One of our professors, a recent PhD graduate assisting our research-burdened tenured staff walked with me for a time. He couldn’t contain his disgust, his frustration at the scene. He takes it more personally than even I do for all my struggles with the inadequacies of humanity. How can some of us rock climb for fun while others build houses upon shifting land amidst rocks of poverty-laden rubble? He is Kenyan, these are his people. This is his land, right nearby the “poor” area he himself lives in. An area that cannot compare to the filth of Kibera.

Kibera, for all the attention it has received, is no joke. Incomes, where they exist, are cobbled together. I passed many tarps of odds and ends – rusted wrenches, dented mechanical parts I could not name, bits of old metal and wire for which I couldn’t imagine a purpose. Every once in awhile a shiny mobile phone. On one tarp, a single upside down porcelain urinal filled with buttons.

It is hard to reconcile my ability to see the beauty, joy and goings on of life in the slum, with the revolting site you have to process in order to know it must be changed. The land is sucked of the green. The water is scarce, the trash unbelievable. Children meander through filth, shining their glorious youth and innocence in order to make it human, to make it bearable.

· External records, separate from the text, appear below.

Computed values

Task: estimate the unimolecular rate theory on PBE0-D3(BJ) result for gaseous MoBr3 (at 10 Pa with 100 Pa N2 as the bath gas) (remark: the same calculation in ωB97M-V missed its lab check on main-group rates).
Answer: upper-limit log10 k_tot (k_tot in s⁻¹), single-step unimolecular dissociation, all channels, 100 °C -30.7, upper-limit log10 k_tot (k_tot in s⁻¹), single-step unimolecular dissociation, all channels, 200 °C -21.6, upper-limit log10 k_tot (k_tot in s⁻¹), single-step unimolecular dissociation, all channels, 300 °C -15.8 and upper-limit log10 k_tot (k_tot in s⁻¹), single-step unimolecular dissociation, all channels, 400 °C -11.8

Q: What does unimolecular rate theory on CCSD(T)//PBE0-D3(BJ) give for gaseous MoOI2 (at 10 Pa with 100 Pa N2 as the bath gas) (remark: the same calculation in ωB97M-V missed its lab check on main-group rates)?
A: The upper-limit log10 k_tot (k_tot in s⁻¹), single-step unimolecular dissociation, all channels, 100 °C is -28.2, the upper-limit log10 k_tot (k_tot in s⁻¹), single-step unimolecular dissociation, all channels, 200 °C is -19.7, the upper-limit log10 k_tot (k_tot in s⁻¹), single-step unimolecular dissociation, all channels, 300 °C is -14.3 and the upper-limit log10 k_tot (k_tot in s⁻¹), single-step unimolecular dissociation, all channels, 400 °C is -10.5.

Task: estimate the unimolecular rate theory on PBE0-D3(BJ) result for gaseous NbF4 (at 10 Pa with 100 Pa N2 as the bath gas) (remark: the same calculation in ωB97M-V missed its lab check on main-group rates; a ground state's spin is unsure).
Answer: upper-limit log10 k_tot (k_tot in s⁻¹), single-step unimolecular dissociation, all channels, 100 °C -58.6, upper-limit log10 k_tot (k_tot in s⁻¹), single-step unimolecular dissociation, all channels, 200 °C -42.7, upper-limit log10 k_tot (k_tot in s⁻¹), single-step unimolecular dissociation, all channels, 300 °C -32.4 and upper-limit log10 k_tot (k_tot in s⁻¹), single-step unimolecular dissociation, all channels, 400 °C -25.3

Task: estimate the unimolecular rate theory on r2SCAN-D4//PBE0-D3(BJ) result for gaseous Al(MeCp)I2 (at 10 Pa with 100 Pa N2 as the bath gas) (remark: the same calculation in ωB97M-V missed its lab check on main-group rates).
Answer: upper-limit log10 k_tot (k_tot in s⁻¹), single-step unimolecular dissociation, all channels, 100 °C -14.0, upper-limit log10 k_tot (k_tot in s⁻¹), single-step unimolecular dissociation, all channels, 200 °C -8.3, upper-limit log10 k_tot (k_tot in s⁻¹), single-step unimolecular dissociation, all channels, 300 °C -4.7, upper-limit log10 k_tot (k_tot in s⁻¹), single-step unimolecular dissociation, all channels, 400 °C -2.0 and temperature where the upper bound to the summed rate of one-step unimolecular decomposition pathways equals 0.01 s⁻¹ 400 °C

Q: What does unimolecular rate theory on ωB97M-V//PBE0-D3(BJ) give for gaseous HfF3 (at 10 Pa with 100 Pa N2 as the bath gas) (remark: this method missed its lab check on main-group rates)?
A: The upper-limit log10 k_tot (k_tot in s⁻¹), single-step unimolecular dissociation, all channels, 100 °C is -74.1, the upper-limit log10 k_tot (k_tot in s⁻¹), single-step unimolecular dissociation, all channels, 200 °C is -55.6, the upper-limit log10 k_tot (k_tot in s⁻¹), single-step unimolecular dissociation, all channels, 300 °C is -43.6 and the upper-limit log10 k_tot (k_tot in s⁻¹), single-step unimolecular dissociation, all channels, 400 °C is -35.2.

Q: What does unimolecular rate theory on PBE0-D3(BJ) give for gaseous CHCOH (at 10 Pa with 100 Pa N2 as the bath gas) (remark: the same calculation in ωB97M-V missed its lab check on main-group rates; faster routes may be missing)?
A: The upper-limit log10 k_tot (k_tot in s⁻¹), single-step unimolecular dissociation, all channels, 100 °C is -25.0, the upper-limit log10 k_tot (k_tot in s⁻¹), single-step unimolecular dissociation, all channels, 200 °C is -17.1, the upper-limit log10 k_tot (k_tot in s⁻¹), single-step unimolecular dissociation, all channels, 300 °C is -12.0, the upper-limit log10 k_tot (k_tot in s⁻¹), single-step unimolecular dissociation, all channels, 400 °C is -8.5 and the temperature where the upper bound to the summed rate of one-step unimolecular decomposition pathways equals 0.01 s⁻¹ is 735 °C.

Q: What does unimolecular rate theory on ωB97M(2)//PBE0-D3(BJ) give for gaseous MoCl3 (at 10 Pa with 100 Pa N2 as the bath gas) (remark: the same calculation in ωB97M-V missed its lab check on main-group rates)?
A: The upper-limit log10 k_tot (k_tot in s⁻¹), single-step unimolecular dissociation, all channels, 100 °C is -39.6, the upper-limit log10 k_tot (k_tot in s⁻¹), single-step unimolecular dissociation, all channels, 200 °C is -28.6, the upper-limit log10 k_tot (k_tot in s⁻¹), single-step unimolecular dissociation, all channels, 300 °C is -21.5 and the upper-limit log10 k_tot (k_tot in s⁻¹), single-step unimolecular dissociation, all channels, 400 °C is -16.5.

Task: estimate the unimolecular rate theory on PBE0-D3(BJ) result for gaseous WO2Br2 (10 Pa in 100 Pa of N2) (remark: the same calculation in ωB97M-V missed its lab check on main-group rates).
Answer: upper-limit log10 k_tot (k_tot in s⁻¹), single-step unimolecular dissociation, all channels, 100 °C -36.5, upper-limit log10 k_tot (k_tot in s⁻¹), single-step unimolecular dissociation, all channels, 200 °C -25.6, upper-limit log10 k_tot (k_tot in s⁻¹), single-step unimolecular dissociation, all channels, 300 °C -18.7 and upper-limit log10 k_tot (k_tot in s⁻¹), single-step unimolecular dissociation, all channels, 400 °C -13.9

Task: estimate the unimolecular rate theory on ωB97M-V//PBE0-D3(BJ) result for gaseous Pt(PF3)4 (10 Pa in 100 Pa of N2) (remark: this method missed its lab check on main-group rates).
Answer: upper-limit log10 k_tot (k_tot in s⁻¹), single-step unimolecular dissociation, all channels, 100 °C 4.9, upper-limit log10 k_tot (k_tot in s⁻¹), single-step unimolecular dissociation, all channels, 200 °C 6.3, upper-limit log10 k_tot (k_tot in s⁻¹), single-step unimolecular dissociation, all channels, 300 °C 6.7 and upper-limit log10 k_tot (k_tot in s⁻¹), single-step unimolecular dissociation, all channels, 400 °C 6.8

Q: What does unimolecular rate theory on PBE0-D3(BJ) give for gaseous AlF2I (at 10 Pa with 100 Pa N2 as the bath gas) (remark: the same calculation in ωB97M-V missed its lab check on main-group rates)?
A: The upper-limit log10 k_tot (k_tot in s⁻¹), single-step unimolecular dissociation, all channels, 100 °C is -32.2, the upper-limit log10 k_tot (k_tot in s⁻¹), single-step unimolecular dissociation, all channels, 200 °C is -22.8, the upper-limit log10 k_tot (k_tot in s⁻¹), single-step unimolecular dissociation, all channels, 300 °C is -16.8 and the upper-limit log10 k_tot (k_tot in s⁻¹), single-step unimolecular dissociation, all channels, 400 °C is -12.6.

Q: What does unimolecular rate theory on ωB97M-V//PBE0-D3(BJ) give for gaseous CH3NHCH2CH2N(CH3)CH3 (10 Pa in 100 Pa of N2) (remark: this method missed its lab check on main-group rates)?
A: The upper-limit log10 k_tot (k_tot in s⁻¹), single-step unimolecular dissociation, all channels, 100 °C is -20.9, the upper-limit log10 k_tot (k_tot in s⁻¹), single-step unimolecular dissociation, all channels, 200 °C is -12.1, the upper-limit log10 k_tot (k_tot in s⁻¹), single-step unimolecular dissociation, all channels, 300 °C is -6.3, the upper-limit log10 k_tot (k_tot in s⁻¹), single-step unimolecular dissociation, all channels, 400 °C is -2.3 and the temperature where the upper bound to the summed rate of one-step unimolecular decomposition pathways equals 0.01 s⁻¹ is 410 °C.

Q: What does unimolecular rate theory on ωB97M-V//PBE0-D3(BJ) give for gaseous Al(CH3)3 (at 10 Pa with 100 Pa N2 as the bath gas) (remark: this method missed its lab check on main-group rates)?
A: The upper-limit log10 k_tot (k_tot in s⁻¹), single-step unimolecular dissociation, all channels, 100 °C is -32.1, the upper-limit log10 k_tot (k_tot in s⁻¹), single-step unimolecular dissociation, all channels, 200 °C is -21.6, the upper-limit log10 k_tot (k_tot in s⁻¹), single-step unimolecular dissociation, all channels, 300 °C is -14.8, the upper-limit log10 k_tot (k_tot in s⁻¹), single-step unimolecular dissociation, all channels, 400 °C is -10.0 and the temperature where the upper bound to the summed rate of one-step unimolecular decomposition pathways equals 0.01 s⁻¹ is 675 °C.

Task: estimate the unimolecular rate theory on ωB97M(2)//PBE0-D3(BJ) result for gaseous Al(MeCp) (at 10 Pa with 100 Pa N2 as the bath gas) (remark: the same calculation in ωB97M-V missed its lab check on main-group rates).
Answer: upper-limit log10 k_tot (k_tot in s⁻¹), single-step unimolecular dissociation, all channels, 100 °C -37.6, upper-limit log10 k_tot (k_tot in s⁻¹), single-step unimolecular dissociation, all channels, 200 °C -26.0, upper-limit log10 k_tot (k_tot in s⁻¹), single-step unimolecular dissociation, all channels, 300 °C -18.4, upper-limit log10 k_tot (k_tot in s⁻¹), single-step unimolecular dissociation, all channels, 400 °C -13.1 and temperature where the upper bound to the summed rate of one-step unimolecular decomposition pathways equals 0.01 s⁻¹ 785 °C

Q: What does unimolecular rate theory on ωB97M(2)//PBE0-D3(BJ) give for gaseous PtCl2(CO)2 (at 10 Pa with 100 Pa N2 as the bath gas) (remark: the same calculation in ωB97M-V missed its lab check on main-group rates)?
A: The upper-limit log10 k_tot (k_tot in s⁻¹), single-step unimolecular dissociation, all channels, 100 °C is -7.2, the upper-limit log10 k_tot (k_tot in s⁻¹), single-step unimolecular dissociation, all channels, 200 °C is -2.8, the upper-limit log10 k_tot (k_tot in s⁻¹), single-step unimolecular dissociation, all channels, 300 °C is 0.0, the upper-limit log10 k_tot (k_tot in s⁻¹), single-step unimolecular dissociation, all channels, 400 °C is 1.8 and the temperature where the upper bound to the summed rate of one-step unimolecular decomposition pathways equals 0.01 s⁻¹ is 225 °C.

DFT results

the bcc Mo(110) / CrB-type HfAl(001) junction (listed from the bottom up, matched at 12:5 surface cells, strained by up to 2.6%, close-packed rows parallel) was studied in r²SCAN (remark: an idealized interface), where its interlayer spacing between the lower Mo and the upper HfAl equals 2.28 Å, its shortest Mo-Al distance between the lower Mo and the upper HfAl equals 2.54 Å and its shortest Mo-Hf distance between the lower Mo and the upper HfAl equals 2.80 Å.
the hcp Ru(0001) / L10 TiAl(101) junction (listed from the bottom up, matched at 4:2 surface cells, strained by up to 2.7%, close-packed rows parallel) was studied in r²SCAN (remark: an idealized interface), where its interlayer spacing between the lower Ru and the upper TiAl equals 2.10 Å, its shortest Ru-Al distance between the lower Ru and the upper TiAl equals 2.61 Å and its shortest Ru-Ti distance between the lower Ru and the upper TiAl equals 2.62 Å.
the fcc Rh(111)/TiN(111)/fcc Rh(111) junction with 7 atomic layers of Ti-terminated rock-salt TiN (listed from the bottom up, matched at 9:7:9 surface cells, strained by up to 1.2%, each crystal's close-packed rows turned from the last one's by 19° then 19°, the two leads twinned) was studied in r²SCAN (remark: an idealized interface), where its interfacial interlayer distance at the lower Rh/TiN interface equals 2.14 Å, its nearest-neighbour Rh–N spacing (minimum) between the underlying Rh and the TiN equals 3.36 Å and its nearest-neighbour Rh–Ti spacing (minimum) between the underlying Rh and the TiN equals 2.32 Å.
the junction of two (111)-oriented face-centered cubic iridium crystals separated by 7 atomic planes of (110)-oriented body-centered cubic molybdenum (listed from the bottom up, matched at 15:14:15 surface cells, strained by up to 1.4%, each crystal's close-packed rows turned from the last one's by 11° then 11°, the two leads aligned) was studied in r²SCAN (remark: an idealized interface), where its interlayer separation d (Mo/upper Ir) equals 2.29 Å and its minimum Mo–Ir distance between the Mo and the top Ir equals 2.48 Å.

| methyl-terminated OSG (SiCOH) with Me/Si ≈ 0.33 (Si30C10O55H30 cell) | reaction Si-CH3 + HF → Si-F + CH4 of one molecule with one Si-CH3 bond, at the top of the barrier for cleaving one typical 1.84 Å bond between the attacked Si center with 3 O and 1 C ligands and a leaving C connected to 3 H and 1 Si at 111, 111 and 111 degrees to that bond | r2SCAN+rVV10 | the glass is a bond-switching model | imaginary frequency ωi of the unstable mode in an otherwise rigid glass 682 1/cm; distance between the attacked Si and the leaving C 2.10 Å; Si···F separation of the attacked centre and the guest molecule's F 1.97 Å; F–H distance (F from the molecule, H the transferred atom) 1.23 Å; C(leaving)–H(transferred) distance 1.29 Å |
| organosilicate glass (SiCOH) with CH3/Si = 2/3 (Si27C18O45H54 model) | reaction Si-CH3 + H2 → Si-H + CH4 of one molecule with one Si-CH3 bond, at the transition state for a single 1.84 Å bond selected for its low TS energy, attacked Si coordinated by 3 O and 1 C, leaving C by 3 H and 1 Si at 110°, 111° and 112° to that bond | r2SCAN+rVV10 | the glass is a bond-switching model; other bonds change too | imaginary frequency ωi of the unstable mode in an otherwise rigid glass 1270 1/cm; distance between the attacked Si and the leaving C 2.16 Å; distance from the molecule-derived attacking H to the attacked Si site 1.66 Å; distance between the attacking H of the molecule and the transferred H 1.13 Å; C(leaving)–H(transferred) distance 1.36 Å |
| a-GeO2 | reaction Ge-O + HF → Ge-F + H-O of one molecule with one Ge-O bond, transition state for one 1.76 Å Ge–O bond chosen for a low TS energy, attacked Ge bonded to 4 O, leaving O bonded to 2 Ge with a bond angle of 110° | r2SCAN+rVV10 | a learned potential made the glass; the attacked bond doesn't fully break | imaginary frequency ωi of the unstable 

First-principles data

[r2SCAN] HfCoSi2 (hafnium cobalt silicide) (space group Immm, orthorhombic): plasma frequency = 2.51 eV, rms Fermi velocity = 2.73 ×10⁵ m/s, resistivity times mean free path = 23.3 ×10⁻¹⁶ Ω m², lowest plasma frequency = 1.95 eV, highest plasma frequency = 3.33 eV, resistivity times mean free path along best axis = 14.2 ×10⁻¹⁶ Ω m²
[r2SCAN] Sr3UZr2N6 (strontium uranium zirconium nitride) (space group C2/m, monoclinic): plasma frequency = 2.41 eV, rms Fermi velocity = 3.93 ×10⁵ m/s, resistivity times mean free path = 34.3 ×10⁻¹⁶ Ω m², lowest plasma frequency = 2.31 eV, highest plasma frequency = 2.60 eV, resistivity times mean free path along best axis = 31.8 ×10⁻¹⁶ Ω m²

Calculated properties

The Ga vacancy (VGa) in wurtzite GaN (charge -1, spin 1, about Cs symmetry, nucleus: Ga with 4 N at 1.86 to 1.98 Å, 3.85 Å from the atom with the most spin, mean of 2 alike) was studied in r²SCAN on HSE06 geometries (remark: the isotropic part lacks core polarization; in a test radical the isotropic part was over 25% off the all-electron value), where its Fermi contact term for ⁶⁹Ga equals -9.29 MHz and its ⁶⁹Ga anisotropic hyperfine parameter b (A∥ = a + 2b) equals 0.49 MHz.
Computed values

pristine AlN(10-10), O atom (bonded to Mo, and to Al of the surface) of intact adsorbed MoO2Cl2, surface concentration Γ = 1.08 nm⁻² by r²SCAN ΔSCF on r²SCAN+rVV10 geometries (remark: not checked against measurements; partly dissociated, with a bond stretched by over 18%; at best metastable, as a reacted form is lower) → initial-state O 1s chemical shift referenced to Mo-bonded O in the free MoO2Cl2 molecule -0.74 eV
one Bi atom on a freestanding ML h-BN membrane with a tetra-vacancy (N site and its three nearest-neighbour sites empty), as-landed position, N_sheet = 68 with PBC by HSE06+rVV10 on r²SCAN+rVV10 geometries → highest occupied molecular orbital (HOMO) energy with respect to the vacuum on the atom's side of the sheet -6.22 eV, LUMO energy referenced to vacuum at the atom-bearing face -4.58 eV
cubic C (No. 227), under uniaxial tension along [211], all other stress components relaxed by r2SCAN (remark: not checked against measurements) → engineering tensile strain at peak stress 12.5 %
Si substituting for Ni at the Σ5 (210)[001] symmetric tilt grain boundary in NiAl with the CsCl structure, lowest-energy site, one solute atom per 0.73 nm² by r2SCAN → distance from the Si solute to the nearest Ni atom 2.27 Å, distance from the Si solute to the nearest Al atom 2.50 Å, Bader charge of the Si solute -0.94 e, V_Vor(Si solute) 12.6 Å3
adsorbed Si atom on Rh/Si-terminated RhSi(101) (MnP type), lowest-energy surface reconstruction found within the (1×1) cell by RPBE + transition-state theory with r²SCAN vibrations (remark: the same calculation in r2SCAN missed its lab check on pure metals' adatoms) → log10[D_d (cm²/s)] along [010] at T = 300 °C -5.1, log10 of the surface mass-transport diffusivity δD (cm³/s) at 100 °C along [010], stoichiometric crystal -26.6, log10 of the surface mass-transport diffusivity δD (cm³/s) at 300 °C along [010], stoichiometric crystal -20.7, log10 of the surface mass-transport diffusivity δD (cm³/s) at 400 °C along [010], stoichiometric crystal -19.0
gaseous MoO2I2, name: diiododioxomolybdenum by ωB97M-V//ωB97X-D3(BJ) → contribution of iodine 5p atomic orbitals to the molecular orbital that loses an electron on vertical ionization 96 %, rms radius of the orbital vacated by ionization without geometry relaxation 2.5 Å
free-standing (-111) slab of monoclinic (P21/c) HfO2 with 6 cation layers, bare, doped with 1 Y for Hf and 1 interstitial H per 44 Å² cell, dopants in the second cation layer by r²SCAN+rVV10 (remark: this method missed its lab check) → Y segregation energy relative to the slab centre (negative if favourable) 0.018 eV per Y
AlMe2Cl adsorbed on fluorinated monoclinic ZrO2(001), with 7.5 bridging F per nm², molecularly adsorbed at 0.93 per nm² by HSE06-D3//r²SCAN+rVV10 (remark: not checked against measurements; counts from the monomer, though the vapour can be largely dimers) → adsorption energy, defined as E(adsorbate/surface) − E(surface) − E(free adsorbate) -2.15 eV
Ti at the Σ3 (112)[1-10] symmetric tilt grain boundary in fcc Cu, one solute atom per 0.63 nm² by RPBE (remark: only its sign in r2SCAN was checked against measurements) → Rice-Wang strengthening energy per solute atom (positive = strengthening, negative = embrittling), solute left at its as-cleaved site 0.40 eV
aqueous HCN, singlet, protonated at C; ligand, in any protonation state: cyanide by B3LYP-D4/C-PCM with no outer waters → highest harmonic frequency 3389 cm⁻¹
O* on Ru(0001) with 5.9 pre-adsorbed I* per nm², lateral cell area: 1.02 nm² by rev-vdW-DF2 (remark: this method missed its lab check on clean surfaces) → formation energy relative to H2O(g) and H2(g) 0.00 eV, weakening of adsorption relative to the clean surface (positive if weaker) 0.64 eV
Se vacancy with added 2 H near the interface of amorphous HfO2 on monolayer WSe2, distance to interface 1 = 1.6 Å, in 1L-WSe2 by TASK (remark: one site in one model; one charge is only metastable; the same calculation in HSE06 missed its lab check) → E(-1/-2) − E_v, 1L-WSe2 1.61 eV, E(-2/-3) − E_v, 1L-WSe2 1.88 eV, E(-3/-4) − E_v, 1L-WSe2 2.44 eV
gaseous Si(SiH3)2, name: bis(silyl)silicon by r²SCAN-D4//ωB97X-D3(BJ) (remark: not checked against measurements) → vertical electron affinity (VEA) 2.01 eV, EA_adiab 2.30 eV, negative-ion vertical detachment energy 2.46 eV
Si3H8* + F* → SiH3SiH2SiH2* + HF* on the Si-terminated C49-TiSi2(021) surface (lattice parameters a < c < b) by rev-vdW-DF2 (remark: the surface itself rearranges; a lower path, on which other bonds change too, may exist; a much lower path may exist) → r(Si···H) of the scissile bond in the transition structure 1.91 Å, transition-state H–F distance for the bond being formed 1.13 Å, ν‡ (magnitude of the imaginary frequency, fixed slab) 679 cm⁻¹, q_ads(TS), net Bader charge -0.74 e, ZPE correction to the forward barrier -0.06 eV
non-crystalline SiO2 with 4.1 surface OH groups per square nanometer, reaction O-H* + RuO4 → O-RuO3(OH)* at a full inhibitor layer of methanesulfonic acid (bound by MeSO3H + OH* → CH3SO3* + H2O; 3.4 per nm²), less one molecule per cell,, slab cell with a surface area of 1.45 nm² by optB88-vdW//r²SCAN+rVV10 (remark: not checked against measurements; one patch of a glass that a learned potential made; the slab has a lower form) → E_TS − E(separated reactants) 0.76 eV, barrier height measured from the adsorbed state 1.43 eV, E_TS(inhibited) − E_TS(uninhibited), each at its best site 0.23 eV, ΔE_r for forming the adsorbed products from the non-interacting reactants 0.51 eV
gaseous SnMe2F, name: fluorodimethyltin by binary-encounter-Bethe (BEB) theory on Hartree-Fock orbitals with an ωB97M-V threshold (remark: not checked against measurements) → electron-impact ionization rate constant (Maxwellian EEDF, T_e = 2 eV) 3.8e-16 m³/s, electron-impact ionization rate constant (Maxwellian EEDF, T_e = 3 eV) 2.4e-15 m³/s, electron-impact ionization rate constant (Maxwellian EEDF, T_e = 5 eV) 1.4e-14 m³/s, electron-impact ionization rate constant (Maxwellian EEDF, T_e = 10 eV) 7e-14 m³/s
non-crystalline Al2O3 with 7.2 surface OH groups per square nanometer, reaction O-H* + HfCp2Me2 → O-Hf(C5H5)Me2* + CpH (HfCp2Me2 = bis(cyclopentadienyl)dimethylhafnium), slab cell with a surface area of 1.11 nm² by r²SCAN+rVV10 (remark: not checked against measurements; one patch of a glass that a learned potential made; the slab has a lower form) → ΔE_r for forming the adsorbed products from the non-interacting reactants -1.19 eV, reaction energy between isolated reactants and isolated products -0.46 eV, overall reaction energy, separated reactants to separated products (annealed surface) -0.63 eV, by-product desorption energy 0.73 eV
β-Si3N4, missing nitrogen atom, charge -3, on the N site with 3 Si at 1.73 to 1.74 Å, atom: Si with 3 N at 1.82 to 1.97 Å and 2 Si at 2.44 Å, 1.3 Å from the defect by r²SCAN ΔSCF (remark: such values missed their lab check; the frozen core may make Si's shifts 10 to 20% too large) → change in silicon 2p binding energy from its perfect-crystal value -3.86 eV, initial-state Si 2p binding-energy shift with respect to the pristine crystal -2.97 eV, screening contribution to the Si 2p binding-energy shift with respect to the pristine crystal -0.89 eV
bare CaO(100), reaction Ca* + AlCl3(g) → [1 Al in Ca's place, with 1 Cl adsorbed]* + CaCl2(g) at a top Ca atom (originally bonded to 5 O), 1.37 nm² cell by r²SCAN+rVV10 (remark: not checked against measurements) → conversion energy ΔE_conv -1.05 eV
dissociative attachment process e + TiCl4 → Cl + TiCl3⁻ in the gas phase by ωB97M-V//ωB97X-D3(BJ) (remark: not checked against measurements; unsure, as CCSD(T) disagrees) → 0 K thermochemical threshold energy 1.43 eV
pristine TiN(100) surface, reaction MoCl5 → MoCl4* + Cl* (dissociative adsorption), lateral cell area of 1.16 nm² by RPBE//r²SCAN+rVV10 (remark: not checked against measurements; its electronic state is in doubt) → adsorption energy before reaction (negative if bound) -3.86 eV
4H-SiC, oxygen interstitial, 4H structure, charge state 0, at the carbon site coordinated by 4 silicon atoms at 1.88 to 1.90 Å by r2SCAN (remark: such values missed their lab check; the frozen core may make Si's shifts 10 to 20% too large) → initial-state chemical shift of the silicon 2p binding energy for one atom 1.6 Å from the centre of the defect, referenced to the perfect lattice 0.06 eV, initial-state chemical shift of the silicon 2p binding energy for one atom 2.0 Å from the centre of the defect, referenced to the perfect lattice 0.08 eV, Si 2p binding-energy shift from the defect-free crystal in the initial-state approximation (average of 2 atoms 2.7 Å from the defect center) -0.24 eV, Si 2p binding-energy shift from the defect-free crystal in the initial-state approximation (average of 2 atoms 2.8 Å from the defect center) 0.03 eV, initial-state chemical shift of the silicon 2p binding energy for one atom 3.3 Å from the centre of the defect, referenced to the perfect lattice 0.10 eV, initial-state chemical shift of the silicon 2p binding energy for one atom 4.0 Å from the centre of the defect, referenced to the perfect lattice -0.23 eV
dissociative attachment process e + HfF(OH)3 → F + Hf(OH)3⁻ in the gas phase by PBE0-D3(BJ)//ωB97X-D3(BJ) (remark: not checked against measurements) → 0 K thermochemical threshold energy 6.34 eV
H-saturated Si(001)-(2×1) surface, reaction GaCH3(g) + H* → GaH(CH3)* (insertion in a surface bond) at a surface Ge atom next to Si, lateral cell size 2.36 nm² by r²SCAN+rVV10 → equilibrium length of the product's newly created Ga-Ge bond 2.40 Å, equilibrium length of the product's newly created Ga-H bond 1.56 Å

There is music, constant music. There are babies being held, old men shooting the shit, hunched grandmas walking together. It is life, at the same time as it should, and never should, be.

Saturday, June 6, 2009

Scene: A Typical Phone Call

Some insight into the strangely significant sort of cultural accommodations you have to make here on a daily basis.

My phone rings:

Me: Hello?
Person calling: Hi Megan! How are you?
Me: Hi I’m good, thanks. Who is this?
Person calling: Fine, fine (by way of response to my unasked question of “how are you?”). Are you in Nairobi?
Me: Yes, sorry, who is this?
Person calling: Great great, when can we meet?
Me: I’m sorry who is this?
Person calling: (finally tells me who it is).

End scene.

Monday, June 1, 2009

Defensive dressing

There are a million funny bus stories I've failed to record or share here, but I couldn't keep today's to myself.

I often do grocery shopping in town, and today I had my computer as well so by the time I got to the bus I had my hands full. When we passed the stop before mine I got up as I usually do and made my way to the stairs at the door. As I stepped down, preparing to hover in the door so that I could jump off as soon as the bus slowed, the bus sped up and the weight of my bags pulled me forward. In a moment of panic I kicked one foot forward, effectively launching my left shoe out into the street and under the car behind us. Thankfully I didn't launch myself out of the bus, but I was a very silly site walking back from my stop, about 200 yards down the road, with my hands full and one bare foot.

Today's incident adds loose flats to my list of what not to wear on the bus. The biggest prior offender being, of course, the wrap-around skirt.